Bashmet then put down the baton and picked up his viola (a much better arrangement) to perform Monologue for Viola and String Orchestra, written for Mr. Bashmet in 1989 by Alfred Schnittke. This gave the audience our first exposure to the tremendous artistry of Bashmet. This is a dense, dark work that seemed an especially perfect match for the mysteriousness of Bashmet’s demeanor.
Poor 20th century British composers. They spent much of their time looking back to the high Renaissance which was generally considered the last time that England produced great composers. Benjamin Britten had a special fondness for John Dowland, and he wrote his intriguing Lachrymae for viola and string orchestra as homage to the great lutenist. This unusual variations form is almost identical to Nocturnal, a work that Britten wrote for solo guitar. Both pieces put the theme, a Dowland song, at the very end rather than stating it at the start. Bashmet effortlessly tossed aside virtuosic passages while still being able to sound like a consort of viols as the simple, plaintive theme died out.
Now came the string orchestra arrangement of one of the miracles of man – Schubert’s Death and the Maiden. This was everything that the opening Beethoven was not. First off, there were actually differing orchestrations as if the original was not a string work. The players came alive; the audience hung on every phrase and marveled at the impassioned playing and Schubert’s tortured genius. It was not just the jumbo version of the string quartet but an exciting reevaluation. At best, Bashmet is a quirky conductor with erratic beat patterns, yet in this performance he elicited remarkable precision and unanimity of emotion. If this concert were charted on a graph, it would be a sharply ascending line that continued to climb even higher after the final chords of the Schubert.

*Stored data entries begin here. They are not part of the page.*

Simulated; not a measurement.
{"series": "Adsorption of SiH(NMe2)3 on wurtzite ZnO(10-10)", "what_changes": "how the surface is ended", "about": "These values are gathered from the members' own records, and the series may have further members that aren't given here. A pair of members is compared in the methods that have both. The methods disagree on it if two put it in opposite orders, each by more than any stated margin, and it's otherwise too close to tell if one is within that margin. Signs are counted likewise. A percentage is null where the mean size is within the margin. Agreement between methods doesn't show that they're right.", "quantities": [{"quantity": "adsorption energy, in eV", "methods_and_checks": ["Plane-wave PAW DFT, with one adsorbate in a periodic slab's cell. A learned potential proposed the poses, r²SCAN+rVV10 relaxed the best, and the other functionals took its lowest structure, which they relaxed again on metals and left as it was elsewhere, so another form may be lower in them. Each value is for the lowest structure found in which the adsorbate stays whole, counted from the clean slab and the free adsorbate, and is negative for binding. A member that reacted in every start has no such value, and is missing. Reactions weren't searched for and no barrier was calculated, so a member with no remark on a lower product may be only metastable too. Members can also differ in their cell, as each one's coverage shows, and unlike surfaces in their slab's thickness and in how fully they're ended."], "members": [{"member": "fluorinated wurtzite ZnO(10-10), with 11.9 F per nm²", "note": "0.7 per nm²; N bonded to the surface's Zn at 2.01 Å, with 1 Zn–O bond of the slab opened; counted from a metastable form of the clean slab; its class is unchecked against measurements", "r²SCAN+rVV10": -1.6, "rev-vdW-DF2": -1.42, "RPBE-D3": -1.5, "HSE06-D3": -1.54, "ωB97M-V": -1.61}, {"member": "hydroxylated wurtzite ZnO(10-10), with 3.0 terminal OH, 3.0 bridging OH and 3.0 H₂O per nm²", "note": "0.7 per nm²; hydrogen-bonded; its class is unchecked against measurements", "r²SCAN+rVV10": -0.86, "rev-vdW-DF2": -0.7, "RPBE-D3": -0.79, "HSE06-D3": -0.81, "ωB97M-V": -0.82}], "agreement": {"margin": 0.05, "all methods": {"on_each_member's_sign": {"agree": 2, "disagree": 0}, "on_each_pair's_order": {"agree": 1, "disagree": 0}}, "rev-vdW-DF2 against r²SCAN+rVV10": {"on_each_member's_sign": {"agree": 2, "disagree": 0}, "on_each_pair's_order": {"agree": 1, "disagree": 0}, "mean_difference": 0.17, "mean_absolute_difference_as_percent_of_the_mean_size": 13.8, "mean_absolute_difference_in_changes_between_members_as_percent_of_their_mean_size": 2.7}, "RPBE-D3 against r²SCAN+rVV10": {"on_each_member's_sign": {"agree": 2, "disagree": 0}, "on_each_pair's_order": {"agree": 1, "disagree": 0}, "mean_difference": 0.085, "mean_absolute_difference_as_percent_of_the_mean_size": 6.9, "mean_absolute_difference_in_changes_between_members_as_percent_of_their_mean_size": 4.1}, "HSE06-D3 against r²SCAN+rVV10": {"on_each_member's_sign": {"agree": 2, "disagree": 0}, "on_each_pair's_order": {"agree": 1, "disagree": 0}, "mean_difference": 0.055, "mean_absolute_difference_as_percent_of_the_mean_size": 4.5, "mean_absolute_difference_in_changes_between_members_as_percent_of_their_mean_size": 1.4}, "ωB97M-V against r²SCAN+rVV10": {"on_each_member's_sign": {"agree": 2, "disagree": 0}, "on_each_pair's_order": {"agree": 1, "disagree": 0}, "mean_difference": 0.015, "mean_absolute_difference_as_percent_of_the_mean_size": 2.0, "mean_absolute_difference_in_changes_between_members_as_percent_of_their_mean_size": 6.8}}}]}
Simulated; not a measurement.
{"formula": "Mg2Ag5In5", "space_group": "Pmmm", "property": "plasma frequency and Fermi velocity", "method": {"name": "r²SCAN", "program": "The DFT code and BoltzTraP2 26.3.1", "known_error": "In our tests on 28 metals, its plasma frequencies missed the measured ones by 13% in the median and were mostly too high, most of all in the magnets Fe and FeSn, at 1.7 and 2.6 times the measured."}, "notes": ["BoltzTraP2 interpolated the bands from 2300 irreducible k-points. The sums over the Fermi surface are at 300 K, without spin–orbit coupling. The plasma frequency is Drude's, unscreened. All electrons are taken to have one mean free path λ, which isn't calculated. Correlations that make electrons heavier are left out."], "values": {"plasma_frequency_eV": 6.26, "rms_fermi_velocity_1e5_m_per_s": 10.1, "resistivity_times_mean_free_path_1e-16_ohm_m2": 13.4, "lowest_plasma_frequency_eV": 5.37, "highest_plasma_frequency_eV": 7.03, "resistivity_times_mean_free_path_along_best_axis_1e-16_ohm_m2": 11.0, "resistivity_times_mean_free_path_along_worst_axis_1e-16_ohm_m2": 17.5}, "structure": {"cell": {"a": 4.648, "b": 6.225, "c": 9.401}, "sites": [["Mg", "1a", 0, 0, 0], ["Mg", "1g", 0, 0.5, 0.5], ["Ag", "1d", 0.5, 0, 0.5], ["Ag", "2q", 0, 0, 0.312], ["Ag", "2r", 0, 0.5, 0.184], ["In", "1f", 0.5, 0.5, 0], ["In", "4v", 0.5, 0.2557, 0.2666]], "relaxed_in": "r²SCAN", "starting_structure": "a guess, made by putting other elements into a known structure and scaling its cell"}, "ground_state": {"method": "r²SCAN", "program": "dft", "energy_above_hull_meV_per_atom": 206, "magnetic_order": "none"}, "notes_on_the_results": {"notes": ["The plasma frequency is 7.03 eV along b, 6.27 along a and 5.37 along c, with a root mean square of 6.26. On their own k-mesh, these sums have 0.33 states per eV and atom at the Fermi level.", "The resistivity times λ is 11.0 × 10⁻¹⁶ Ω m² along b, 13.3 along a and 17.5 along c, with a harmonic mean of 13.4."]}, "run_times": {"this_property": ["r²SCAN single point with band energies, 11 runs (12 atoms, 180 k-points): from 11 s (bands at 60 k-points) to 44 s (bands at 880 k-points) on 16 vCPUs (AMD EPYC), summing to 4.6 min.", "BoltzTraP2, band interpolation and Boltzmann transport, 5 runs (12 atoms): from 9 s (9 bands, 140 irreducible k-points) to 47 s (10 bands, 2,300 irreducible k-points) on 4 vCPUs (AMD EPYC), summing to 1.8 min.", "Together these used 81 vCPU-minutes."]}}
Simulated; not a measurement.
{"formula": "C4H12N2O6V2", "space_group": "P2_1/c", "property": "Bader charges", "method": {"name": "r²SCAN+U+rVV10 (U = 1 eV on V), with Bader's analysis of the density", "program": "our DFT code", "known_error": "In our tests on over 100 crystals, our DFT code's and VASP's mean charges of an element differed by 0.01 e in the median, and by about 0.3 e at most, in perchlorates, where our DFT code's match a calculation with all the electrons."}, "notes": ["Sites are numbered by element in the order of the structure's list, and are given only where an element's atoms differ by 0.05 e or more.", "A Bader charge is not an oxidation state: in a salt it's usually smaller, and in an alloy it also counts how the atoms share the space.", "Our own script averages the atoms' charges, and gives any maximum of the density on a bond between two like atoms of a non-metal or metalloid to those atoms.", "The remaining notes are on the crystal's structure and ground state.", "In our tests on oxides, the gap in r²SCAN with a U missed measured ones by 0.5 eV on average, and was about as often too wide as too narrow."], "values": {"mean_charges_e": {"N": -1.13, "H": 0.24, "V": 2.24, "C": 0.26, "O": -1.03}, "charges_of_unlike_sites_e": {"H1": 0.12, "H2": 0.53, "H3": 0.09, "H4": 0.49, "H5": 0.11, "H6": 0.1, "O1": -0.99, "O2": -0.93, "O3": -1.16}, "mean_basin_volumes_Å3": {"N": 10.7, "H": 4.3, "V": 7.8, "C": 7.8, "O": 17.7}}, "structure": {"cell": {"a": 6.004, "b": 14.129, "c": 5.482, "beta": 101.82}, "sites": [["N", "4e", 0.1425, 0.0777, 0.4595], ["H", "4e", 0.0314, 0.6543, 0.808], ["H", "4e", 0.0431, 0.1111, 0.3013], ["H", "4e", 0.125, 0.0554, 0.8323], ["H", "4e", 0.2882, 0.1178, 0.5124], ["H", "4e", 0.2913, 0.5197, 0.7527], ["H", "4e", 0.3143, 0.5486, 0.0735], ["V", "4e", 0.4186, 0.6913, 0.4831], ["C", "4e", -0.0118, 0.5808, 0.8367], ["C", "4e", 0.2012, 0.5217, 0.9058], ["O", "4e", 0.1424, 0.6739, 0.3939], ["O", "4e", 0.4484, 0.1001, 0.0958], ["O", "4e", 0.5033, 0.2062, 0.681]], "relaxed_in": "r²SCAN+U+rVV10 (U = 1 eV on V)", "starting_structure": "a measured one from the Crystallography Open Database"}, "ground_state": {"method": "r²SCAN+U+rVV10", "program": "our DFT code", "energy_above_hull_meV_per_atom": 138, "magnetic_order": "none"}, "run_times": {"this_property": ["Our DFT code, r²SCAN+U+rVV10 single point with Bader charges (52 atoms, 96 k-points): 25 s on 16 vCPUs (AMD EPYC)."]}}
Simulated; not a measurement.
{"formula": "LaPdSb", "space_group": "P6_3mc", "property": "electric field gradients and quadrupole couplings", "method": {"name": "r²SCAN+rVV10", "program": "our DFT code", "known_error": "In our tests on 74 crystals, 83 quadrupole couplings of various elements lay typically 10% from the measured ones, and within 25% four times in five, though small ones can be far off."}, "notes": ["The gradients are for atoms at rest. Vzz is the tensor's principal value of largest size. A coupling is the size of eQVzz/h, for the isotope's tabulated quadrupole moment Q (Stone, IAEA, INDC(NDS)-0833, 2021).", "Spin–orbit coupling is left out, which can move the gradients at and beside Sb. In our tests it moved some heavy elements' by next to nothing, and Bi's in Bi₂Se₃ by over half.", "The gradient at Pd is what is left of large parts that cancel. In our repeats of gradients over 0.3 × 10²¹ V/m² that passed our other checks, our DFT code's and VASP's sizes differed by over a quarter at 3 of 36 sites of Pd and 12 of 55 of Pt."], "caution": "Some of these results are doubtful; see the notes after them.", "structure": {"cell": {"a": 4.611, "c": 8.185}, "sites": [["La", "2a", 0, 0, 0], ["Pd", "2b", "1/3", "2/3", 0.2287], ["Sb", "2b", "1/3", "2/3", 0.7588]], "relaxed_in": "r²SCAN+rVV10", "starting_structure": "a calculated one from the Alexandria database"}, "values": {"sites": {"La": {"Vzz_1e21_V_per_m2": -0.33, "asymmetry": 0.0, "isotope": "139La", "quadrupole_coupling_size_MHz": 1.65, "highest_NQR_line_MHz": 0.353}, "Pd": {"Vzz_1e21_V_per_m2": 13.2, "asymmetry": 0.0, "isotope": "105Pd", "quadrupole_coupling_size_MHz": 211, "highest_NQR_line_MHz": 63.2}, "Sb": {"Vzz_1e21_V_per_m2": -7.62, "asymmetry": 0.0, "Vzz_axis": "along c", "isotope": "121Sb", "quadrupole_coupling_size_MHz": 100, "highest_NQR_line_MHz": 30.0}}}, "ground_state": {"method": "r²SCAN+rVV10", "program": "our DFT code", "energy_above_hull_meV_per_atom": 0, "magnetic_order": "none"}, "notes_on_the_results": {"notes": ["By Löwdin's projections, Sb's p orbital along the axis of Vzz holds 1.34 electrons, and the two across it 1.24 each on average. These counts move charge from anions to cations, so they compare only between sites with like neighbours, and to about 0.03 electron. In our tests an imbalance of under 0.2 electron followed the gradient poorly.", "At La and Pd, a coarser mesh of k-points may change the gradient by up to a quarter, or by 0.04 × 10²¹ V/m² where it is small."]}, "run_times": {"this_property": ["Our DFT code, r²SCAN+rVV10 single point with electric field gradients (6 atoms, 3,240 k-points): 17 s on 16 vCPUs (AMD EPYC).", "Our DFT code, r²SCAN+rVV10 single point with electric field gradients (6 atoms, 1,568 k-points): 30 s on 4 vCPUs (AMD EPYC).", "Our DFT code, r²SCAN+rVV10 single point (6 atoms, 726 k-points): 25 s on 4 vCPUs (AMD EPYC).", "Together these used 8.2 vCPU-minutes."]}}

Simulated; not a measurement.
{"formula": "NiRh6Ir", "space_group": "P4/mmm", "property": "orbital make-up of the electronic states", "method": {"name": "r²SCAN, with Löwdin's projections of the states", "program": "our DFT code", "known_error": "In our tests on 61 crystals, our DFT code and VASP agreed within 0.05 eV on a centre and 1 point on a share nine times in ten, but another choice of orbitals often changes a share by 10 to 60% of itself, and typically moves a centre by 0.1 eV, or by 0.3 for an early metal's d and 0.7 for a metal's p."}, "notes": ["Our DFT code projects the states on free atoms' orbitals, made orthogonal by Löwdin's method, and our own script averages over energy, so counts and shares are approximate.", "A shell's centre is the mean energy of the middle 80% of its filled states, over all its element's atoms, and its marks are the means around their 10% and 90% points. Its count includes its share of the bonds, so a formally empty shell has one too.", "Energies are from the Fermi level, and states are counted down to −12 eV. A shell may have gaps between its marks, so its centre is a mean and needn't be a level. Weight in a distant band can pull a mark far out, and the centre too.", "Densities of states are of both spins, and are converged to about 5%, except beside narrow peaks and in dips. Those at the Fermi level are averaged over about 0.1 eV, so beside a steep edge they take in its tail.", "The rest of the states lies in shells that aren't named, such as most elements' outer s, or in no orbital, as between the atoms. Most metals' empty p shells aren't projected on, so their neighbours' counts and shares take in part of that weight.", "These states are calculated without spin–orbit coupling, which would split Ir 5d.", "The remaining notes are on the crystal's structure and ground state.", "r²SCAN can give a metal moments that are too large, or that the real one lacks, and can choose the wrong order."], "structure": {"cell": {"a": 3.783, "c": 7.529}, "sites": [["Ni", "1a", 0, 0, 0], ["Rh", "1c", 0.5, 0.5, 0], ["Rh", "1d", 0.5, 0.5, 0.5], ["Rh", "4i", 0, 0.5, 0.2476], ["Ir", "1b", 0, 0, 0.5]], "relaxed_in": "r²SCAN", "starting_structure": "a calculated one from the Alexandria database"}, "values": {"filled_shells": {"Ni 3d": {"electrons_per_atom": 8.7, "centre_eV": -2.07, "lower_mark_eV": -4.1, "upper_mark_eV": -0.6}, "Rh 4d": {"electrons_per_atom": 8.2, "centre_eV": -3.13, "lower_mark_eV": -5.7, "upper_mark_eV": -0.7}, "Ir 5d": {"electrons_per_atom": 7.8, "centre_eV": -3.74, "lower_mark_eV": -6.0, "upper_mark_eV": -0.8}}, "states_at_the_fermi_level_per_eV_per_atom": 1.07, "mean_states_per_eV_per_atom_in_ranges_from_the_fermi_level": {"−1.5 to 0 eV": 1.36, "−0.3 to 0 eV": 1.2, "0 to 0.3 eV": 1.11, "0 to 1.5 eV": 1.01}, "shares_at_the_fermi_level_percent": {"Rh 4d": 70, "Ni 3d": 13, "Ir 5d": 11, "the rest": 6}, "states_at_the_fermi_level_per_eV_per_atom_of_its_element": {"Ni 3d": 1.1, "Rh 4d": 1.0, "Ir 5d": 0.92}}, "ground_state": {"method": "r²SCAN", "program": "our DFT code", "energy_above_hull_meV_per_atom": 19, "magnetic_order": "antiferromagnetic"}, "notes_on_the_results": {"notes": ["Within 1.5 eV of the Fermi level the density of states, per eV and atom and averaged over about 0.1 eV, is highest (1.79) at +0.60 eV. Within 1.5 eV of the Fermi level it is lowest (0.29) at the upper end of that range."]}, "run_times": {"this_property": ["Our DFT code, r²SCAN single point with density of states (32 atoms, 147 k-points, 720-point k-mesh for the density of states, spin-polarised): 2.2 min on 16 vCPUs (AMD EPYC)."]}}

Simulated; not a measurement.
{"formula": "Pd12Au6Sn", "space_group": "R-3", "property": "orbital make-up of the electronic states", "method": {"name": "r²SCAN, with Löwdin's projections of the states", "program": "our DFT code", "known_error": "In our tests on 61 crystals, our DFT code and VASP agreed within 0.05 eV on a centre and 1 point on a share nine times in ten, but another choice of orbitals often changes a share by 10 to 60% of itself, and typically moves a centre by 0.1 eV, or by 0.3 for an early metal's d and 0.7 for a metal's p."}, "notes": ["Our DFT code projects the states on free atoms' orbitals, made orthogonal by Löwdin's method, and our own script averages over energy, so counts and shares are approximate.", "A shell's centre is the mean energy of the middle 80% of its filled states, over all its element's atoms, and its marks are the means around their 10% and 90% points. Its count includes its share of the bonds, so a formally empty shell has one too.", "Energies are from the Fermi level, and states are counted down to −12 eV, or −17 for Sn 5s and Sn 5p. A shell may have gaps between its marks, so its centre is a mean and needn't be a level. Weight in a distant band can pull a mark far out, and the centre too.", "Densities of states are of both spins, and are converged to about 5%, except beside narrow peaks and in dips. Those at the Fermi level are averaged over about 0.1 eV, so beside a steep edge they take in its tail.", "The rest of the states lies in shells that aren't named, such as most elements' outer s, or in no orbital, as between the atoms. Most metals' empty p shells aren't projected on, so their neighbours' counts and shares take in part of that weight.", "These states are calculated without spin–orbit coupling, which would split Au 5d and Sn 5p."], "values": {"filled_shells": {"Pd 4d": {"electrons_per_atom": 9.4, "centre_eV": -2.24, "lower_mark_eV": -4.6, "upper_mark_eV": -0.5}, "Au 5d": {"electrons_per_atom": 9.7, "centre_eV": -4.01, "lower_mark_eV": -5.6, "upper_mark_eV": -1.4}, "Sn 5s": {"electrons_per_atom": 1.3, "centre_eV": -8.28, "lower_mark_eV": -9.0, "upper_mark_eV": -2.9}, "Sn 5p": {"electrons_per_atom": 2.4, "centre_eV": -4.13, "lower_mark_eV": -5.7, "upper_mark_eV": -1.6}}, "states_at_the_fermi_level_per_eV_per_atom": 0.57, "mean_states_per_eV_per_atom_in_ranges_from_the_fermi_level": {"−1.5 to 0 eV": 1.65, "−0.3 to 0 eV": 1.07, "0 to 0.3 eV": 0.39, "0 to 1.5 eV": 0.31}, "shares_at_the_fermi_level_percent": {"Pd 4d": 79, "Au 5d": 7, "Sn 5p": 2, "Sn 5s": 1, "the rest": 11}, "states_at_the_fermi_level_per_eV_per_atom_of_its_element": {"Pd 4d": 0.71, "Au 5d": 0.13, "Sn 5s": 0.067, "Sn 5p": 0.22}}, "structure": {"cell": {"a": 12.295, "c": 6.931}, "sites": [["Pd", "18f", 0.0176, 0.1391, 0.6683], ["Pd", "18f", 0.072, 0.5617, 0.6663], ["Au", "18f", 0.0339, 0.2791, 0.3341], ["Sn", "3a", 0, 0, 0]], "relaxed_in": "r²SCAN", "starting_structure": "a calculated one from the Alexandria database"}, "ground_state": {"method": "r²SCAN", "program": "our DFT code", "energy_above_hull_meV_per_atom": 3, "magnetic_order": "none"}, "notes_on_the_results": {"notes": ["Within 1.5 eV of the Fermi level the density of states, per eV and atom and averaged over about 0.1 eV, is highest (2.02) at −0.55 eV. Within 1.5 eV of the Fermi level it is lowest (0.24) at +0.95 eV."]}, "run_times": {"this_property": ["Our DFT code, r²SCAN single point with density of states (19 atoms, 6×6×6 k-mesh, 12×12×12 k-mesh for the density of states): 2.5 min on 16 vCPUs (Intel Xeon)."]}}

The first encore was a hair-raising ride through the Presto of Mozart’s Divertimento in D major. For the first time, smiles appeared on most of the players’ faces as they performed with the innocence of children combined with astoundingly brilliant technique. The evening closed with Mr. Bashmet uttering his first, and only, words: “Alfred Schnittke, polka.” The only way to describe it is a quick trip of heavily, and heavenly Russian soul music.